A commission of inquiry chaired by the chief native commissioner, GV Maxwell, was set up to investigate the circumstances leading up to the trial. This led to the Colonial Office setting up a further commission under the direction of Bushe to investigate the administration of criminal justice in East Africa.39

 

6 The Bushe Commission

The remit of the newly-appointed commissioners was to investigate why the existing machinery of justice was not performing to the satisfaction of both the East African governments and the Colonial Office. During the course of their investigations, which occurred between late March and early May 1933, the commissioners travelled 2,200 miles, visiting nine places. Eighty-five witnesses testified, including four judges, two resident magistrates, three registrars, and six legal officers.40 The Commission's report, published in 1934, stated that the legal system in East Africa was unworkable and recommended major changes. These included reducing the judicial powers of administrative officers and transferring all serious criminal cases to the High Court. Accordingly, it suggested increasing the number of judges. During the period when the commissioners were producing their report, however, the governors of the three East African territories wrote to the secretary of state for the Colonies, requesting that most of the recommendations be not implemented. Their requests were duly granted effectively rendering the Commission's report a nullity.41 The Colonial Office agreed with the governors' view that administrative officers should not be stripped of their magisterial functions. Apart from the reality that financial constraints required minimal administrative expenditure, it was officially recognised that administrative officers had experience that was essential in determining such questions as motive, extenuation and the credibility of evidence in the native courts. As a consequence it was acknowledged that until the post-war period, the cheapest and most effective method of administering justice in rural districts would continue to be through the non-professional magistrate.42

 

7 Recommendations

The Commission made forty-seven main recommendations that are listed at the end of its report, a small selection of which are discussed below.

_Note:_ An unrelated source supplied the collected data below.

Formula	Symmetry	System	Theory	Remark	Result
V<sub>2</sub>PdS<sub>2</sub>Se<sub>4</sub>	C2/m	-	LDA	-	DOS within ~0.2 eV of E<sub>F</sub> 0.282 states/eV per atom
RuV<sub>7</sub>	I4/mmm	-	HSE12	-	DOS within ~0.2 eV of E<sub>F</sub> 0.750 states/eV per atom
Ru<sub>4</sub>CrTi<sub>3</sub>	P4/mmm	-	HSEsol	-	DOS within ~0.2 eV of E<sub>F</sub> 0.255 states/eV per atom; near-E<sub>F</sub> spin polarization 31.85 %; largest atomic spin magnetic moment 2.929 Bohr magnetons
WTi<sub>2</sub>B<sub>2</sub>	-	(100)-oriented film, about 9 Å thick (on the ordered crystal's own axes)	r2SCAN	-	DOS within ~0.2 eV of E<sub>F</sub> 0.543 states/eV per atom
ZnNiBe<sub>6</sub>	R-3m	(11-20) slab, 7.3 Å film	r²SCAN+rVV10	-	DOS within ~0.2 eV of E<sub>F</sub> 0.254 states/eV per atom
V<sub>2</sub>WO<sub>6</sub>	P4<sub>2</sub>/mnm	(1 0 0) slab, 7.0 Å film	PBEsol	-	DOS within ~0.2 eV of E<sub>F</sub> 0.381 states/eV per atom; near-E<sub>F</sub> spin polarization 66.81 %; largest atomic spin magnetic moment 1.334 Bohr magnetons
In<sub>3</sub>RhIr<sub>2</sub>Mg<sub>3</sub>	P-62m	-	PBEsol	-	DOS within ~0.2 eV of E<sub>F</sub> 0.392 states/eV per atom; G<sub>Hill</sub> 44.29 GPa; polycrystalline Young's modulus (Hill) 118.0 GPa; elastic constant C<sub>11</sub> 202.3 GPa; elastic constant C<sub>12</sub> 115.5 GPa; elastic constant C<sub>13</sub> 73.54 GPa
ZnIr<sub>3</sub>	P-6m2	-	r2SCAN	-	DOS within ~0.2 eV of E<sub>F</sub> 0.863 states/eV per atom; average band velocity magnitude at E<sub>F</sub> 4.294 10⁵ m/s
AgNi<sub>2</sub>La<sub>2</sub>	P4/mbm	(1 0 1) slab, 6.8 Å film	HSE06	-	DOS within ~0.2 eV of E<sub>F</sub> 0.575 states/eV per atom
SnPd<sub>6</sub>La<sub>2</sub>	P-3m1	(10-11) slab, 7.7 Å film	optB86b-vdW	-	DOS within ~0.2 eV of E<sub>F</sub> 0.446 states/eV per atom
PdScY	P-62m	(10-10) slab, 6.1 Å film	r²SCAN+SOC	-	DOS within ~0.2 eV of E<sub>F</sub> 1.569 states/eV per atom
Mo<sub>4</sub>TaS<sub>10</sub>	Cm	ultrathin sheet, 1 layer	SG4	-	DOS within ~0.2 eV of E<sub>F</sub> 0.246 states/eV per atom
HgTm	Pm-3m	(1 1 0) slab, 5.2 Å film	r2SCAN	doubtful: the cells may be in different spin or electronic states, so their differences needn't come from the stated change	DOS within ~0.2 eV of E<sub>F</sub> 1.833 states/eV per atom; near-E<sub>F</sub> spin polarization -62.44 %
Ag<sub>4</sub>Pd<sub>2</sub>Ba	I4/mmm	(1 0 0) slab, 10.5 Å film	SG4	-	DOS within ~0.2 eV of E<sub>F</sub> 0.372 states/eV per atom
IrBaGe	P2<sub>1</sub>3	(0 0 1) slab, 6.7 Å film	vdW-DF	-	DOS within ~0.2 eV of E<sub>F</sub> 0.434 states/eV per atom
Pt	-	(111)-oriented film, about 9 Å thick, with Ni for the outermost Pt	HISS	doubtful: the cells may be in different spin or electronic states, so their differences needn't come from the stated change	DOS within ~0.2 eV of E<sub>F</sub> 0.373 states/eV per atom; near-E<sub>F</sub> spin polarization -15.41 %; largest atomic spin magnetic moment 0.981 Bohr magnetons
FeLa<sub>2</sub>Ge<sub>4</sub>	Amm2	(0 1 0) slab, 8.7 Å film	HSE06	-	DOS within ~0.2 eV of E<sub>F</sub> 0.310 states/eV per atom; near-E<sub>F</sub> spin polarization 7.32 %; largest atomic spin magnetic moment 2.599 Bohr magnetons
SnAg<sub>4</sub>Pd	C2/m	(0 1 0) slab, 8.5 Å film	HSE06	-	DOS within ~0.2 eV of E<sub>F</sub> 0.244 states/eV per atom
MgZn2	C2/c	(001) surface, 7.2 Å film	r2SCAN	-	DOS within ~0.2 eV of E<sub>F</sub> 0.300 states/eV per atom
Ni<sub>3</sub>Fe<sub>2</sub>Mn<sub>5</sub>	Cmmm	(1 1 0) slab, 9.3 Å film	HSE06	-	DOS within ~0.2 eV of E<sub>F</sub> 0.134 states/eV per atom; near-E<sub>F</sub> spin polarization 54.49 %; largest atomic spin magnetic moment 4.151 Bohr magnetons
Pd<sub>4</sub>Rh	R-3m	(10-11) slab, 7.1 Å film	GAM	doubtful: the average over energy may be far from the value at the Fermi level itself, and can even change the other way	DOS within ~0.2 eV of E<sub>F</sub> 2.042 states/eV per atom
AuPt<sub>2</sub>Ca<sub>3</sub>	Cmmm	(1 0 0) slab, 9.8 Å film	v2-sregTM	-	DOS within ~0.2 eV of E<sub>F</sub> 0.314 states/eV per atom
CoRh	P4/mmm	-	LDA	-	DOS within ~0.2 eV of E<sub>F</sub> 1.790 states/eV per atom; average band velocity magnitude at E<sub>F</sub> 3.247 10⁵ m/s; near-E<sub>F</sub> spin polarization -2.96 %; largest atomic spin magnetic moment 1.250 Bohr magnetons
RhCr<sub>8</sub>	I4/mmm	(1 0 1) slab, 10.8 Å film	LDA	-	DOS within ~0.2 eV of E<sub>F</sub> 1.167 states/eV per atom
Ta<sub>4</sub>N<sub>5</sub>	-	(100)-oriented film, about 14 Å thick, with O for the outermost N	PBEsol	-	DOS within ~0.2 eV of E<sub>F</sub> 0.336 states/eV per atom
GaBa<sub>4</sub>	I4/m	(1 0 1) slab, 11.6 Å film	PBEsol	-	DOS within ~0.2 eV of E<sub>F</sub> 1.240 states/eV per atom
Ga<sub>2</sub>Ag<sub>7</sub>Au<sub>2</sub>	C2/m	(1 1 0) slab, 9.3 Å film	OFR2	-	DOS within ~0.2 eV of E<sub>F</sub> 0.354 states/eV per atom
Sn<sub>2</sub>Ge<sub>3</sub>C	P3m1	-	r2SCAN	-	DOS within ~0.2 eV of E<sub>F</sub> 0.094 states/eV per atom
AlZnAu<sub>2</sub>Mg	P3m1	(11-20) slab, 8.9 Å film	PBEsol	doubtful	DOS within ~0.2 eV of E<sub>F</sub> 0.286 states/eV per atom
TiV2C2	Immm	(010) surface, 8.0 Å film	r2SCAN	-	DOS within ~0.2 eV of E<sub>F</sub> 0.533 states/eV per atom
AlPtSc	Pnma	(0 0 1) slab, 3.8 Å film	PBEsol	-	DOS within ~0.2 eV of E<sub>F</sub> 0.780 states/eV per atom
Ti2NbRu3	-	(110) film, about 9 Å thick ({110} on the underlying cubic axes), with Al for the outermost Ru	PBEsol	-	DOS within ~0.2 eV of E<sub>F</sub> 0.604 states/eV per atom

These do not include numerous small points of detail referred to in the text. In their report to the Colonial Office after the investigation had been completed, the commissioners expressed their dissatisfaction with the existing framework for the administration of justice:

It is no exaggeration to say that the machinery for the administration of justice, as apparently set up by law in these territories, does not work and as at present constituted cannot work. This is a grave statement but is fully supported by the evidence which we have heard. No machinery, however perfect it may be in itself, can perform its primary function of meting out justice to the people unless it takes justice to the people and administers it with despatch, with independence, with certainty and with skill.43

They identified a number of problematic areas, recognising that although there were different conditions in each territory, the main problems were common to all of them.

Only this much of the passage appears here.